— Passage shown —
Consulting for "A Beautiful Mind" was in part an exercise in mathematical fiction. The later math is imagined to fit the story. John Nash even wrote me to ask what the math on the clipboard meant, as his film self recovered on a porch.
In various venues, I explained that mathematicians don't have a lot of experience writing fiction. Other than grant proposals...
John Nash saw the symbol pi as just a Greek letter. In grad school he proudly used every Greek letter in a paper. I was asked to decorate his (film) dorm window in grease pencil, and by chance a photograph of Russell Crowe through this window became one of the most widely distributed promo stills. He's looking intent behind the equation "0 < pi < 1", straight from Nash's paper.
The reaction in my community, which I quite enjoyed, would disabuse anyone of the idea that mathematicians are less cripplingly conventional than other people. To the majority of mathematicians, pi is tied to the circle. A great UC Berkeley email thread speculated that I was trying to make Russell Crowe look like a fool.
For Japanese readers, I have been following "Hamamura Nagisa no Keisan Nooto" (Hamamura Nagisa's Calculation Notes), which is a light novel mystery series. Most chapters contain some crime by a math-minded terrorist, and the solutions to the mysteries always involve math. It covers a wide range of topics from simple fractions to Fermat's Last Theorem. It's a wonderful series for people who like math.
Nice. The mathematical connection to some of these is pretty thin.
I'd add:
Jeffrey Kegler, The God Proof (novel about a lost manuscript of Kurt Gödel)

— Exercise goal —
List the titles of all the films, novels and novel series named in the text on mathematical fiction above.

— Data excerpt —

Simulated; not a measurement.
{"formula": "Tl2Pu2Br7", "space_group": "Cmmm", "property": "plasma frequency and Fermi velocity", "method": {"name": "r²SCAN+U (U = 1 eV on Pu)", "program": "The DFT code and BoltzTraP2 26.3.1", "known_error": "In our tests on 28 metals, its plasma frequencies missed the measured ones by 13% in the median and were mostly too high, most of all in the magnets Fe and FeSn, at 1.7 and 2.6 times the measured."}, "notes": ["BoltzTraP2 interpolated the bands from 244 irreducible k-points. The sums over the Fermi surface are at 300 K, without spin–orbit coupling. The plasma frequency is Drude's, unscreened. All electrons are taken to have one mean free path λ, which isn't calculated. Correlations that make electrons heavier are left out.", "In reality an actinide's 5f bands are much changed by spin–orbit coupling and by correlation, which are left out, so these figures are only a rough guide wherever those bands reach the Fermi level.", "These figures depend on the U, and this method can leave a real Mott insulator metallic.", "These are the figures of the magnetic order that is given, and can change much with that order.", "The remaining notes are on the crystal's structure and ground state.", "The ground state's moments on plutonium are the spins alone, without the orbital moments that spin–orbit coupling brings. The real moments on plutonium, and their order, may be quite different, and in many such metals they vanish.", "r²SCAN+U can choose the wrong magnetic order, or give one to a crystal that really has none."], "caution": "Some of these results are doubtful; see the notes after them.", "structure": {"cell": {"a": 9.315, "b": 11.177, "c": 7.578}, "sites": [["Tl", "4g", 0.2734, 0, 0], ["Pu", "4j", 0, 0.2229, 0.5], ["Br", "2c", 0.5, 0, 0.5], ["Br", "4k", 0, 0, 0.263], ["Br", "8m", 0.25, 0.25, 0.2515]], "relaxed_in": "r²SCAN+U (U = 1 eV on Pu)", "starting_structure": "a calculated one from the Alexandria database"}, "values": {"plasma_frequency_eV": 0.31, "rms_fermi_velocity_1e5_m_per_s": 0.38, "resistivity_times_mean_free_path_1e-16_ohm_m2": 221, "lowest_plasma_frequency_eV": 0.06, "highest_plasma_frequency_eV": 0.48, "resistivity_times_mean_free_path_along_best_axis_1e-16_ohm_m2": 103, "resistivity_times_mean_free_path_along_worst_axis_1e-16_ohm_m2": null, "spin_polarisation_of_current_percent": 100}, "ground_state": {"method": "r²SCAN+U", "program": "dft", "energy_above_hull_meV_per_atom": 27, "magnetic_order": "ferromagnetic", "kind_of_order_is_decided_in_this_method": false}, "notes_on_the_results": {"notes": ["The plasma frequency is 0.48 eV along a, 0.23 along b and 0.06 along c, with a root mean square of 0.31.", "The resistivity times λ is 103 × 10⁻¹⁶ Ω m² along a, 276 along b and 4200 along c, with a harmonic mean of 221. A product of over 999 isn't given as a value, since it is only rough, and the k-mesh's noise can make it far too low.", "The mean plasma frequency is 0.31 eV for the majority spin and 0.00 eV for the minority spin, which add in squares. In these sums the two spins have 0.90 and 0.00 states per eV and atom. With one relaxation time, the current's spin polarisation is 100%, in favour of the majority spin.", "A plasma frequency under 0.2 eV may be mostly the k-mesh's noise.", "The remaining notes are on the crystal's structure and ground state.", "The magnetic order is undecided, since the lowest states are too close to rank with confidence.", "The crystal comes out as a metal with its U, which suits insulators: a U favours moments, and an order of charges or orbitals that would open a gap can be missed."]}, "run_times": {"this_property": ["r²SCAN+U single point with band energies, 5 runs (11 atoms, 256 k-points, spin-polarised): from 69 s (bands at 244 k-points) to 3.4 min (bands at 320 k-points) on 16 vCPUs, summing to 11 min.", "BoltzTraP2, band interpolation and Boltzmann transport, 3 runs (11 atoms, 2 bands): from 2 s (42 irreducible k-points) to 2 s (244 irreducible k-points) on 4 vCPUs (AMD EPYC), summing to 6 s.", "Together these used 3.0 vCPU-hours."]}}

— Exercise solution —
The titles are "A Beautiful Mind," "Hamamura Nagisa no Keisan Nooto" (Hamamura Nagisa's Calculation Notes) and "The God Proof."